Possible career opportunities for people who earn a Ph.D. in education include administrative positions in public schools or at the college level, teaching positions in colleges and universities, research positions in education, and jobs in the government or private sector that require expertise in education. Often, the specialty area of the Ph.D. in education dictates what types of jobs are available.
Administrative jobs at the local school system level include superintendent and assistant superintendent positions, curriculum directors and technology directors. Superintendents are responsible for all of the system's employees. They set policy for the system, advocate for the system and represent it at the state level. Superintendents also prepare the budget. Assistants usually manage one specific area, such as buildings and maintenance or curriculum.

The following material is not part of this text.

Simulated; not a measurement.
{"formula": "AuSn2", "space_group": "Pbca", "property": "dilute substitutional solute", "of": {"solute": "Al"}, "method": {"name": "r²SCAN supercell, relaxed in a fixed cell and corrected for its strain", "program": "dft", "known_error": "In pure non-magnetic metals, plain r²SCAN missed 22 measured heats of solution by 0.13 eV on average and up to 0.5, 32 changes of volume by 0.6 Å³ and up to 3.8, with transition metals' the worst, and 18 bindings with a vacancy by 0.07 eV and up to 0.2, and all three heats at saturation were 0.3 to 0.7 eV too high; no compound was checked."}, "notes": ["One atom of Al took the place of one of Sn or Au in a supercell of 48 atoms that repeats every 9.9 Å, and the atoms were relaxed in the fixed cell. Each of three unlike sites was calculated.", "An element's sites are numbered in the order in which the structure lists them.", "The values leave out spin–orbit coupling.", "The remaining notes are on the crystal's structure and ground state.", "r²SCAN puts grey tin, the reference for Sn, about 0.1 eV per atom too far below white tin, the metal (against the real difference in Mehl et al., arXiv:2010.07168). So a metal's formation energy can be about 0.1 eV too high for each Sn atom, as our fit to measured intermetallics also finds, with a wide scatter. That changes its energy above the hull only where elemental Sn is a competing phase."], "structure": {"cell": {"a": 6.95, "b": 7.069, "c": 12.042}, "sites": [["Au", "8c", 0.0105, 0.1179, 0.1188], ["Sn", "8c", 0.1283, 0.0179, 0.6732], ["Sn", "8c", 0.1452, 0.259, 0.412]], "relaxed_in": "r²SCAN", "starting_structure": "a measured one from the Crystallography Open Database"}, "values": {"replaces": "Sn", "site": ["Sn", "8c", 0.1452, 0.259, 0.412], "heat_of_solution_from_its_element_eV": 0.0, "chemical_potential_of_the_replaced_atom_for_that_heat_from_its_element_eV": 0.0, "heat_of_solution_at_saturation_eV": 0.58, "change_of_volume_Å3_per_solute_atom": -7.5}, "ground_state": {"method": "r²SCAN", "program": "dft", "energy_above_hull_meV_per_atom": 8, "magnetic_order": "none"}, "notes_on_the_results": {"notes": ["Its heat of solution on Sn2 is 0.00 eV, counted from fcc Al (space group Fm-3m). That is for the growth of the host that favours the solute most, with a chemical potential, counted from the element at 0 K, of 0.00 eV for Sn, in equilibrium with elemental Sn. The heat would be 0.07 eV on Sn1 and 0.63 eV on Au, in the growth that favours each. At saturation the heat on Sn2 is 0.58 eV, with chemical potentials, counted from the elements at 0 K, of −0.58 eV for Al and 0.00 eV for Sn, in equilibrium with elemental Sn, solid Au₂Sn₃ from our own calculations and solid AuAl₂ from the Materials Project. That heat depends on how stable solid Au₂Sn₃ really is, for which only a predicted structure was used. The higher the heat at saturation, the less dissolves.", "With the Al on Sn2, relaxing moves the nearest atoms: 3 Au by 0.12 Å inwards on average; 2 Sn by up to 0.24 Å inwards. The Al ends 0.16 Å off the site, and as nearest neighbours has 3 Au at 2.58 to 2.62 Å and 2 Sn at 2.83 to 3.26 Å. By the cell's stress and the host's bulk modulus, each atom of Al would shrink the crystal by 7.5 Å³, or 31% of a mean atom's volume. This state has no moments, and no run started with one on the solute.", "On Sn1 the Al would change the volume by −6.8 Å³, and has 3 Au at 2.58 to 2.69 Å and 2 Sn at 2.81 to 3.21 Å. On Au it would change the volume by +1.6 Å³, and has 6 Sn at 2.80 to 3.04 Å and 1 Au at 2.90 Å.", "No site between the atoms was calculated. Each cell was relaxed again after the Al had been pushed 0.3 Å off its place, so that no symmetry could hold it. That gained no more than 0.02 eV. A lower form may still have been missed. Zero-point motion and the entropy of vibrations are left out."]}, "run_times": {"this_property": ["Choice of a supercell: 2 s on 16 vCPUs (AMD EPYC).", "r²SCAN single point, 9 runs: from 42 s (24 atoms, 288 k-points) to 6.6 min (48 atoms, 144 k-points) on 16 vCPUs, summing to 34 min.", "r²SCAN relaxation in a fixed cell, 9 runs (48 atoms, 16 k-points): from 52 s to 1.9 min (both of those: 5 steps) on 16 vCPUs, summing to 11 min.", "Together these used 12 vCPU-hours.", "Its runs, timed or not, include those on the perfect crystal, but not any shared ones behind its elements' energies and its competing phases."]}}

Curriculum directors set the policy for what is studied and how it is presented and work closely with teachers, training them to follow curriculum. Technology directors keep up with and integrate new technology into the schools. They also oversee teacher training in their area of expertise.
Administrative positions in colleges and universities frequently require a Ph.D. Deans, provosts, vice presidents and presidents of colleges typically have a doctorate in some field.
Most opportunities for professors in colleges and universities require a Ph.D. Those with advanced degrees in education usually teach prospective teachers in areas such as curriculum and methodology.
Positions in education research exist, as new information leads to improved teaching methods. A Ph.D. in education sometimes leads to developing a whole new program to sell to schools. Lobbying and working for the department of education at the state or federal level are other options. Private industry sometimes hires educational experts to help train employees or to develop training programs. Some of these people work as private consultants.